Extract the full listing below without altering a single character.

Data segment -
—————

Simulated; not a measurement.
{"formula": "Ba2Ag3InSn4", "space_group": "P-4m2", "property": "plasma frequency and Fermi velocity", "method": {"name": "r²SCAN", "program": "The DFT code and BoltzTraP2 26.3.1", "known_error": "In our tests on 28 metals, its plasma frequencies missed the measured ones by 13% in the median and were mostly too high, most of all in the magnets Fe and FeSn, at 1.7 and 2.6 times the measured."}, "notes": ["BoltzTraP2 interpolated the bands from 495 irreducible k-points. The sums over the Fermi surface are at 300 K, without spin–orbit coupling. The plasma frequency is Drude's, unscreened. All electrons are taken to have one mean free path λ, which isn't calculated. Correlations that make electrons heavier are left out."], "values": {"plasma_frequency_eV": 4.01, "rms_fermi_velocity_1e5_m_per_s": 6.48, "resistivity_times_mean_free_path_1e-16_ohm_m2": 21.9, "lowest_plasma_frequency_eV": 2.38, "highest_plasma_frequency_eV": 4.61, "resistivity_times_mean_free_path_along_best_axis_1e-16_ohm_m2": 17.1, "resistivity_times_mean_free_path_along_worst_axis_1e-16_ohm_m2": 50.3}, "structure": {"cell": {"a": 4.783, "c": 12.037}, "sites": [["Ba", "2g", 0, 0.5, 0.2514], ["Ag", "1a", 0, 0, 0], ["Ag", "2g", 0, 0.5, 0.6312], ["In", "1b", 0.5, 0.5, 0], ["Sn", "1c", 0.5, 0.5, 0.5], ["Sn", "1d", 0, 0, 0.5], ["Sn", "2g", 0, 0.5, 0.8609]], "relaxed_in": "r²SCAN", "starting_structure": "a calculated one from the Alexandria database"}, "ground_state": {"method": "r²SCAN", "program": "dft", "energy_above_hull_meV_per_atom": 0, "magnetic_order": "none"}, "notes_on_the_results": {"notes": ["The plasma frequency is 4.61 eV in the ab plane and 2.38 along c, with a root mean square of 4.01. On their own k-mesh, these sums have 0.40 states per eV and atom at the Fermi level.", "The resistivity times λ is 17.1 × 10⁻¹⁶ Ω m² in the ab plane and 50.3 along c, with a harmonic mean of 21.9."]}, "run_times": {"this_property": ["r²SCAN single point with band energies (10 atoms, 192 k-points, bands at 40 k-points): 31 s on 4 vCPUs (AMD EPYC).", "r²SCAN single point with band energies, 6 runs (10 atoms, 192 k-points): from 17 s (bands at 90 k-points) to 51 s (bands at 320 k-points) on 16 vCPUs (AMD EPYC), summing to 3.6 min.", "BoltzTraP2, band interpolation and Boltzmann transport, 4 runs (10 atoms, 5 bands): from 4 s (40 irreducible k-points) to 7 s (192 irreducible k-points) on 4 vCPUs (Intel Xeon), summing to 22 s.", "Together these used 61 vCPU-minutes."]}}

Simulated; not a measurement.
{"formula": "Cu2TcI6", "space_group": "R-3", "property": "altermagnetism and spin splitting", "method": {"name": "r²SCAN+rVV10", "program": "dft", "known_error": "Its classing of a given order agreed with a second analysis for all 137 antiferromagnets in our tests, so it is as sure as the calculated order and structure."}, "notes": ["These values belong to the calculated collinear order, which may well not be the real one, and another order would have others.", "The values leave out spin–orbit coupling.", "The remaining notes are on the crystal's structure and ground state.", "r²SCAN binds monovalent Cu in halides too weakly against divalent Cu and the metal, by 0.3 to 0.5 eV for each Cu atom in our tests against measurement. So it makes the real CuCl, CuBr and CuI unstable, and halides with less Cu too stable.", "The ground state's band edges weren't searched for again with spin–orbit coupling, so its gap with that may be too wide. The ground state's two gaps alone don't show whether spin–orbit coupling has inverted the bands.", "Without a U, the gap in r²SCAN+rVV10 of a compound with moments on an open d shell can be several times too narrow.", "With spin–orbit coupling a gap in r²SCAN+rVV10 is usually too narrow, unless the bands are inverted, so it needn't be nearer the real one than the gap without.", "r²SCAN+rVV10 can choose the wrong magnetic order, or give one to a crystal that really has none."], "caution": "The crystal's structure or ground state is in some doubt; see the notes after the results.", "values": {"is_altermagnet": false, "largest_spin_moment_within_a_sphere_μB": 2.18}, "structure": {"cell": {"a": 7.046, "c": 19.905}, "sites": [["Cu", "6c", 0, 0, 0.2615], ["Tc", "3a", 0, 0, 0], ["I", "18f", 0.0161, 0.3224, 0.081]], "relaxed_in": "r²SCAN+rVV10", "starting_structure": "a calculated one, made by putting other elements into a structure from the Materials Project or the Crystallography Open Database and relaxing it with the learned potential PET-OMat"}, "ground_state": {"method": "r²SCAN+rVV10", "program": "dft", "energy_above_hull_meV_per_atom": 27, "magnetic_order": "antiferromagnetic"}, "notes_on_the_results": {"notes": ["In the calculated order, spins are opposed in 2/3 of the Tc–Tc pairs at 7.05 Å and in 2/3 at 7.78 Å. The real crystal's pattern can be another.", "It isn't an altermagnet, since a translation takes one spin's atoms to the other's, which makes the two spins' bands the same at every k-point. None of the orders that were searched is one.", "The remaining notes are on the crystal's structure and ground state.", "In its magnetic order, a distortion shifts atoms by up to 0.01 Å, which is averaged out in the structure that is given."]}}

—————

Exercise answer -
Simulated; not a measurement.
{"formula": "Ba2Ag3InSn4", "space_group": "P-4m2", "property": "plasma frequency and Fermi velocity", "method": {"name": "r²SCAN", "program": "The DFT code and BoltzTraP2 26.3.1", "known_error": "In our tests on 28 metals, its plasma frequencies missed the measured ones by 13% in the median and were mostly too high, most of all in the magnets Fe and FeSn, at 1.7 and 2.6 times the measured."}, "notes": ["BoltzTraP2 interpolated the bands from 495 irreducible k-points. The sums over the Fermi surface are at 300 K, without spin–orbit coupling. The plasma frequency is Drude's, unscreened. All electrons are taken to have one mean free path λ, which isn't calculated. Correlations that make electrons heavier are left out."], "values": {"plasma_frequency_eV": 4.01, "rms_fermi_velocity_1e5_m_per_s": 6.48, "resistivity_times_mean_free_path_1e-16_ohm_m2": 21.9, "lowest_plasma_frequency_eV": 2.38, "highest_plasma_frequency_eV": 4.61, "resistivity_times_mean_free_path_along_best_axis_1e-16_ohm_m2": 17.1, "resistivity_times_mean_free_path_along_worst_axis_1e-16_ohm_m2": 50.3}, "structure": {"cell": {"a": 4.783, "c": 12.037}, "sites": [["Ba", "2g", 0, 0.5, 0.2514], ["Ag", "1a", 0, 0, 0], ["Ag", "2g", 0, 0.5, 0.6312], ["In", "1b", 0.5, 0.5, 0], ["Sn", "1c", 0.5, 0.5, 0.5], ["Sn", "1d", 0, 0, 0.5], ["Sn", "2g", 0, 0.5, 0.8609]], "relaxed_in": "r²SCAN", "starting_structure": "a calculated one from the Alexandria database"}, "ground_state": {"method": "r²SCAN", "program": "dft", "energy_above_hull_meV_per_atom": 0, "magnetic_order": "none"}, "notes_on_the_results": {"notes": ["The plasma frequency is 4.61 eV in the ab plane and 2.38 along c, with a root mean square of 4.01. On their own k-mesh, these sums have 0.40 states per eV and atom at the Fermi level.", "The resistivity times λ is 17.1 × 10⁻¹⁶ Ω m² in the ab plane and 50.3 along c, with a harmonic mean of 21.9."]}, "run_times": {"this_property": ["r²SCAN single point with band energies (10 atoms, 192 k-points, bands at 40 k-points): 31 s on 4 vCPUs (AMD EPYC).", "r²SCAN single point with band energies, 6 runs (10 atoms, 192 k-points): from 17 s (bands at 90 k-points) to 51 s (bands at 320 k-points) on 16 vCPUs (AMD EPYC), summing to 3.6 min.", "BoltzTraP2, band interpolation and Boltzmann transport, 4 runs (10 atoms, 5 bands): from 4 s (40 irreducible k-points) to 7 s (192 irreducible k-points) on 4 vCPUs (Intel Xeon), summing to 22 s.", "Together these used 61 vCPU-minutes."]}}

Simulated; not a measurement.
{"formula": "Cu2TcI6", "space_group": "R-3", "property": "altermagnetism and spin splitting", "method": {"name": "r²SCAN+rVV10", "program": "dft", "known_error": "Its classing of a given order agreed with a second analysis for all 137 antiferromagnets in our tests, so it is as sure as the calculated order and structure."}, "notes": ["These values belong to the calculated collinear order, which may well not be the real one, and another order would have others.", "The values leave out spin–orbit coupling.", "The remaining notes are on the crystal's structure and ground state.", "r²SCAN binds monovalent Cu in halides too weakly against divalent Cu and the metal, by 0.3 to 0.5 eV for each Cu atom in our tests against measurement. So it makes the real CuCl, CuBr and CuI unstable, and halides with less Cu too stable.", "The ground state's band edges weren't searched for again with spin–orbit coupling, so its gap with that may be too wide. The ground state's two gaps alone don't show whether spin–orbit coupling has inverted the bands.", "Without a U, the gap in r²SCAN+rVV10 of a compound with moments on an open d shell can be several times too narrow.", "With spin–orbit coupling a gap in r²SCAN+rVV10 is usually too narrow, unless the bands are inverted, so it needn't be nearer the real one than the gap without.", "r²SCAN+rVV10 can choose the wrong magnetic order, or give one to a crystal that really has none."], "caution": "The crystal's structure or ground state is in some doubt; see the notes after the results.", "values": {"is_altermagnet": false, "largest_spin_moment_within_a_sphere_μB": 2.18}, "structure": {"cell": {"a": 7.046, "c": 19.905}, "sites": [["Cu", "6c", 0, 0, 0.2615], ["Tc", "3a", 0, 0, 0], ["I", "18f", 0.0161, 0.3224, 0.081]], "relaxed_in": "r²SCAN+rVV10", "starting_structure": "a calculated one, made by putting other elements into a structure from the Materials Project or the Crystallography Open Database and relaxing it with the learned potential PET-OMat"}, "ground_state": {"method": "r²SCAN+rVV10", "program": "dft", "energy_above_hull_meV_per_atom": 27, "magnetic_order": "antiferromagnetic"}, "notes_on_the_results": {"notes": ["In the calculated order, spins are opposed in 2/3 of the Tc–Tc pairs at 7.05 Å and in 2/3 at 7.78 Å. The real crystal's pattern can be another.", "It isn't an altermagnet, since a translation takes one spin's atoms to the other's, which makes the two spins' bands the same at every k-point. None of the orders that were searched is one.", "The remaining notes are on the crystal's structure and ground state.", "In its magnetic order, a distortion shifts atoms by up to 0.01 Å, which is averaged out in the structure that is given."]}}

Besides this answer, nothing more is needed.